High praise must go to the courage of the Transport Secretary, Lord Adonis, for his unequivocal criticism of the Unite union’s conduct over the BA strike.
Speaking on The Andrew Marr Show, Adonis said:
“The stakes are incredibly high. I absolutely deplore the strike;, it is not only the damage it is going to do to passengers and the inconvenience it’s going to cause — which is quite disproportionate to the issues at stake — but also the threat it poses to the future of one of our great companies in this country.
“It’s totally unjustified. I do call on the union to engage constructively with the company at this late stage.”
Contrast Adonis’s admirable plain speaking with the mealy-mouthed comments that have thus far come from Gordon Brown, who has merely said that “the disruption to services is unacceptable”.
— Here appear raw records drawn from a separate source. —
Relaxed surfaces of CoCuZr2Sn2 (P-4m2)

Miller indices refer to the conventional cell with roughly a = 4.3 Å, c = 6.1 Å. A slab's termination, or an adsorbate's site, needn't be the most stable one. Unless it was free, the lattice is the bulk crystal's, which may come from another functional.

A (001) slab with CO added as an adsorbate (CCo4Cu4OSn8Zr8), relaxed in r2SCAN with the first 17 atoms held:
26
Lattice="6.1332 0 0 0 6.1332 0 0 0 27.3523" pbc="T T F"
Cu 3.067 0 6.413
Sn 1.501 1.566 7.719
Sn 4.633 4.567 7.719
Zr 4.649 1.582 7.93
Zr 1.485 4.551 7.93
Co 0 0 9.369
Co 3.067 3.067 9.369
Zr 1.538 1.528 10.77
Zr 4.595 4.605 10.77
Sn 4.602 1.535 10.898
Sn 1.532 4.598 10.898
Cu 3.067 0 12.427
Cu 0 3.067 12.425
Sn 1.535 1.532 13.955
Sn 4.598 4.602 13.955
Zr 4.605 1.538 14.082
Zr 1.528 4.595 14.082
Co 0.018 0.016 15.52
Co 3.049 3.047 15.522
Zr 1.683 1.384 17.007
Sn 4.728 1.642 17.02
Sn 1.428 4.475 17.022
Zr 4.376 4.827 17.049
C 3.121 6.083 18.272
Cu 6.098 3.105 18.539
O 2.372 0.702 18.972
Relaxed structures: SnPtSe4

In SnPtSe4, one Se atom in 16 (next to 1 Pt and 2 Sn) was replaced by As, Sb or Bi. All runs used one cell of 24 atoms, in which the atoms and the lattice relaxed.

SnPtSe4 (P2/m), relaxed in rev-vdW-DF2 (VASP):
{"group": "P2/m", "cell": {"a": 5.518, "b": 3.835, "c": 6.615, "beta": 90.94}, "sites": [["Pt", "1a", 0, 0, 0], ["Se", "2m", 0.2745, 0, 0.3145], ["Se", "2n", 0.2488, 0.5, 0.8573], ["Sn", "1f", 0, 0.5, 0.5]]}

As substituting for Se (next to 1 Pt and 2 Sn) in SnPtSe4 (P2/m), 1 in 16, relaxed in rev-vdW-DF2 (VASP):
24
Lattice="-5.298 0 -6.6803 5.289 0 -6.6752 5.2935 -7.7244 0.0025" pbc="T T T"
Se 3.931 -5.797 -12.375
Se 1.456 -3.898 -11.272
Se 1.558 0 -11.227
Sn 5.324 -5.805 -10.022
Sn 0.031 -1.92 -10.025
Se -1.468 0 -8.762
Se 3.803 -3.915 -8.74
Se 1.332 -5.81 -7.657
Se 6.694 -5.81 -7.658
Se 1.4 -1.915 -7.661
Pt 0.007 -3.86 -6.681
Pt 5.301 -3.865 -6.679
Pt 0.024 0 -6.695
Pt 5.268 0 -6.683
Se 3.939 -5.792 -5.746
Se -1.355 -1.932 -5.749
Se 3.936 -1.927 -5.697
Se 1.46 -3.827 -4.595
Se 1.497 0 -4.615
Sn 5.199 -5.836 -3.324
Sn -0.094 -1.889 -3.326
Se 3.808 -3.81 -2.062
As -1.561 0 -2.011
Se 1.336 -1.914 -0.979

Sb substituting for Se (next to 1 Pt and 2 Sn) in SnPtSe4 (P2/m), 1 in 16, relaxed in rev-vdW-DF2 (VASP):
24
Lattice="-5.3145 0 -6.6689 5.3916 0 -6.7341 5.353 -7.743 -0.0326" pbc="T T T"
Se 4.064 -5.828 -12.434
Se 1.55 -3.862 -11.323
Se 1.682 0 -11.175
Sn 5.43 -5.822 -10.07
Sn 0.077 -1.921 -10.038
Se 3.924 -3.925 -8.809
Se -1.413 0 -8.782
Sb 3.624 0 -8.84
Se 1.359 -5.858 -7.672
Se 6.812 -5.814 -7.708
Se 1.459 -1.929 -7.675
Pt 0.048 -3.895 -6.708
Pt 5.401 -3.848 -6.741
Pt 0.085 0 -6.717
Pt 5.346 0 -6.713
Se 4.058 -5.796 -5.83
Se -1.295 -1.947 -5.798
Se 4.025 -1.915 -5.732
Se 1.512 -3.881 -4.621
Se 1.554 0 -4.627
Sn 5.346 -5.79 -3.419
Sn -0.007 -1.953 -3.386
Se 3.886 -3.818 -2.107
Se 1.321 -1.885 -0.971

Bi substituting for Se (next to 1 Pt and 2 Sn) in SnPtSe4 (P2/m), 1 in 16, relaxed in rev-vdW-DF2 (VASP):
24
Lattice="-5.3859 0 -6.6682 5.4835 0 -6.75 5.4347 -7.7302 -0.0409" pbc="T T T"
Pt 0.081 0 -13.377
Se 4.164 -5.83 -12.46
Se 1.578 -3.841 -11.338
Se 1.692 0 -11.17
Sn 5.507 -5.808 -10.08
Sn 0.072 -1.922 -10.039
Bi 3.634 0 -8.877
Se 4.014 -3.899 -8.827
Se -1.418 0 -8.783
Se 1.387 -5.851 -7.678
Se 6.894 -5.791 -7.717
Se 1.459 -1.939 -7.676
Pt 5.488 -3.83 -6.759
Pt 0.054 -3.9 -6.718
Pt 0.088 0 -6.723
Se 4.146 -5.78 -5.844
Se -1.289 -1.95 -5.803
Se 4.115 -1.9 -5.751
Se 1.588 0 -4.651
Se 1.529 -3.889 -4.628
Sn 5.481 -5.775 -3.45
Sn 0.046 -1.956 -3.409
Se 3.965 -3.831 -2.118
Se 1.338 -1.879 -0.969

Relaxed structures: P-3m1 MgI2(0001) on Fm-3m PbS(111)

2 cells of MgI2(0001) on 2 of PbS(111), with [11-20] along [10-1]; the film is strained by +1.1% and +1.1% in the plane and −0.4% along its normal. The learned potential PET-MAD placed the film on the substrate, for up to three pairs of terminations. DFT then relaxed up to 6 Å on each side of the interface, with the rest of the substrate held and the rest of the film rigid, and the same atoms of each slab alone.

The interface (12 I, 6 Mg, 14 Pb and 14 S atoms), relaxed in r2SCAN+rVV10:
46
Lattice="4.2033 0 0 0 7.2804 0 0 0 57.6" pbc="T T F"
Pb 2.106 6.238 7.13
S 0.001 5.035 8.442
S 2.097 1.086 8.649
Pb 4.2 0.047 10.282
Pb 2.106 3.638 10.288
S 0.001 2.513 11.956
S 2.101 5.988 12.051
Pb 2.102 1.213 13.734
Pb 0 4.854 13.734
S 0 0 15.45
S 2.102 3.64 15.45
Pb 0 2.427 17.166
Pb 2.102 6.067 17.166
S 2.102 1.213 18.882
S 0 4.854 18.882
Pb 0 0 20.598
Pb 2.102 3.64 20.598
S 0 2.427 22.314
S 2.102 6.067 22.314
Pb 2.102 1.213 24.03
Pb 0 4.854 24.03
S 2.101 3.705 25.71
S 0 7.219 25.787
Pb 2.102 6.065 27.438
Pb 4.203 2.355 27.482
S 2.101 1.282 29.111
S 0 4.742 29.271
Pb 2.102 3.488 30.532
I 0.002 2.275 33.582
I 2.104 5.958 33.56
Mg 2.104 1.068 35.249
Mg 0.002 4.734 35.204
I 2.104 3.513 36.864
I 0.003 7.142 36.892
I 0.004 2.281 40.412
I 2.105 5.921 40.412
Mg 2.106 1.07 42.063
Mg 0.004 4.71 42.063
I 2.106 3.497 43.713
I 0.004 7.137 43.713
I 4.201 2.275 47.232
I 2.099 5.915 47.232
Mg 2.099 1.063 48.877
Mg 4.201 4.703 48.877
I 2.101 3.491 50.514
I 4.203 7.131 50.514

The strained slab of P-3m1 MgI2(0001) alone (12 I and 6 Mg atoms), relaxed in r2SCAN+rVV10:
18
Lattice="4.2033 0 0 0 7.2804 0 0 0 30.24" pbc="T T F"
I 0.005 2.27 6.668
I 2.106 5.907 6.667
Mg 2.109 1.054 8.311
Mg 0.004 4.696 8.311
I 2.105 3.482 9.956
I 0.007 7.121 9.957
I 0.005 2.268 13.471
I 2.106 5.908 13.471
Mg 2.107 1.057 15.122
Mg 0.005 4.698 15.122
I 2.107 3.484 16.772
I 0.005 7.124 16.772
I 4.202 2.262 20.291
I 2.1 5.902 20.291
Mg 2.1 1.05 21.936
Mg 4.202 4.691 21.936
I 2.102 3.478 23.573
I 0 7.118 23.573
Relaxed structures: TiSnS4

The amount of Ga in TiSnS4 was varied, by putting it in place of one Ti atom in cells of 36 and 24 atoms. In each cell the atoms and the lattice relaxed.

TiSnS4 (C2/m), relaxed in r2SCAN+rVV10 (VASP):
{"group": "C2/m", "cell": {"a": 13.149, "b": 3.534, "c": 6.236, "beta": 117.44}, "sites": [["S", "4i", 0.1203, 0.5, 0.966], ["S", "4i", 0.1233, 0, 0.4449], ["Sn", "2d", 0, 0.5, 0.5], ["Ti", "2a", 0, 0, 0]]}

TiSnS4 (C2/m), relaxed in LDA (CP2K):
{"group": "C2/m", "cell": {"a": 12.384, "b": 3.486, "c": 6.192, "beta": 118.77}, "sites": [["S", "4i", 0.1284, 0.5, 0.9743], ["S", "4i", 0.1314, 0, 0.4448], ["Sn", "2d", 0, 0.5, 0.5], ["Ti", "2a", 0, 0, 0]]}

Ga substituting for Ti in TiSnS4 (C2/m), 16.7% Ga, relaxed in PBE+D3(BJ) (VASP):
{"group": "C2/m", "cell": {"a": 12.882, "b": 10.645, "c": 12.5, "beta": 120.75}, "sites": [["Ga", "2a", 0, 0, 0], ["S", "4i", 0.1249, 0.5, 0.1441], ["S", "4i", 0.1253, 0, 0.9013], ["S", "4i", 0.1301, 0.5, 0.6356], ["S", "4i", 0.1328, 0, 0.4111], ["S", "8j", 0.1239, 0.1656, 0.6425], ["S", "8j", 0.1281, 0.336, 0.4054], ["S", "8j", 0.1303, 0.3316, 0.9071], ["S", "8j", 0.1303, 0.1716, 0.1394], ["Sn", "4i", 0.0146, 0.5, 0.7492], ["Sn", "8j", 0.0113, 0.1664, 0.248], ["Ti", "2c", 0, 0, 0.5], ["Ti", "4g", 0, 0.343, 0], ["Ti", "4h", 0, 0.3235, 0.5]]}

Ga substituting for Ti in TiSnS4 (C2/m), 16.7% Ga, relaxed in LDA (CP2K):
{"group": "C2/m", "cell": {"a": 12.641, "b": 10.537, "c": 12.277, "beta": 120.31}, "sites": [["Ga", "2a", 0, 0, 0], ["S", "4i", 0.0034, 0, 0.6358], ["S", "4i", 0.0171, 0.5, 0.1444], ["S", "4i", 0.2217, 0.5, 0.5874], ["S", "4i", 0.2238, 0, 0.0974], ["S", "8j", 0.0081, 0.1725, 0.14], ["S", "8j", 0.0173, 0.3349, 0.6432], ["S", "8j", 0.2221, 0.1639, 0.5929], ["S", "8j", 0.2229, 0.3314, 0.0913], ["Sn", "4i", 0.2308, 0, 0.7484], ["Sn", "8j", 0.2351, 0.1666, 0.2477], ["Ti", "2d", 0, 0.5, 0.5], ["Ti", "4g", 0, 0.3453, 0], ["Ti", "4h", 0, 0.1787, 0.5]]}

Ga substituting for Ti in TiSnS4 (C2/m), 25% Ga, relaxed in PBE+D3(BJ) (VASP):
{"group": "C2/m", "cell": {"a": 12.455, "b": 7.13, "c": 12.506, "beta": 118.83}, "sites": [["Ga", "2a", 0, 0, 0], ["S", "4i", 0.0087, 0.5, 0.3703], ["S", "4i", 0.0144, 0, 0.3739], ["S", "4i", 0.2232, 0, 0.1294], ["S", "4i", 0.2236, 0.5, 0.1336], ["S", "8j", 0.0161, 0.2549, 0.8722], ["S", "8j", 0.2244, 0.2517, 0.6311], ["Sn", "4e", 0.25, 0.25, 0], ["Sn", "4i", 0.2452, 0.5, 0.4956], ["Ti", "2b", 0, 0.5, 0], ["Ti", "4h", 0, 0.2469, 0.5]]}

Ga substituting for Ti in TiSnS4 (C2/m), 25% Ga, relaxed in r2SCAN+rVV10 (VASP):
{"group": "C2/m", "cell": {"a": 12.449, "b": 7.142, "c": 12.834, "beta": 117.92}, "sites": [["Ga", "2a", 0, 0, 0], ["S", "4i", 0.0146, 0.5, 0.3765], ["S", "4i", 0.0156, 0, 0.3774], ["S", "4i", 0.2211, 0, 0.1241], ["S", "4i", 0.222, 0.5, 0.1279], ["S", "8j", 0.0189, 0.2538, 0.8772], ["S", "8j", 0.2234, 0.2505, 0.6258], ["Sn", "4e", 0.25, 0.25, 0], ["Sn", "4i", 0.2493, 0.5, 0.4992], ["Ti", "2b", 0, 0.5, 0], ["Ti", "4h", 0, 0.2498, 0.5]]}

Ga substituting for Ti in TiSnS4 (C2/m), 25% Ga, relaxed in LDA (CP2K):
{"group": "C2/m", "cell": {"a": 12.341, "b": 7.061, "c": 12.257, "beta": 119.19}, "sites": [["Ga", "2a", 0, 0, 0], ["S", "4i", 0.0072, 0.5, 0.3681], ["S", "4i", 0.0141, 0, 0.3726], ["S", "4i", 0.2238, 0, 0.1309], ["S", "4i", 0.2241, 0.5, 0.1353], ["S", "8j", 0.015, 0.2557, 0.8706], ["S", "8j", 0.2238, 0.2518, 0.6325], ["Sn", "4e", 0.25, 0.25, 0], ["Sn", "4i", 0.2437, 0.5, 0.4944], ["Ti", "2b", 0, 0.5, 0], ["Ti", "4h", 0, 0.2454, 0.5]]}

Readers who have spent the last three years marooned on a remote desert island may wish to know that:
- Charlie Whelan, Unite’s political director, is Gordon Brown’s former spin doctor;
- it is widely anticipated that Whelan will have a central role in Labour’s general election campaign;
- Labour has received up to 25 per cent of its funding from Unite since Gordon Brown became Prime Minister;
- Unite’s deputy general secretary, Jack Dromey, was recently selected as parliamentary candidate for Birmingham Erdington. Proposals that the selection should be made from an all-women shortlist were overruled by Labour’s National Executive Committee;
- Mr Dromey is the husband of Labour’s deputy leader, Harriet Harman.
Sadly, I strongly suspect that Lord Adonis’s political career is unlikely to advance significantly further.



Your comments just show what is wrong with the Government.
Why would Lord Adonis not criticise the strike?
Why should his comments go against him in a democracy?
Your thoughts are that they will, sad thought.
The people of this country should be the focus of every politician, not party politics which is inward looking.
The question is when will Labour pay back the Unite money? Or are they going to keep taking money from a Union that seeks to take us back to 70s strikes and militantcy?
Sadly money rules the political scene, not people as this issue clearly demonstrates. Of course the union expects a return on it’s investment in the same way that business lobbyists expect their return. Berny Eccleston got his didn’t he? Why else would they invest I wonder?
Big global business landed us with George Bush and the mess in Iraq and Afghanistan. Oil not be persuaded otherwise me dear.
At least Brown has at last spoken clearly against the Union. Now what?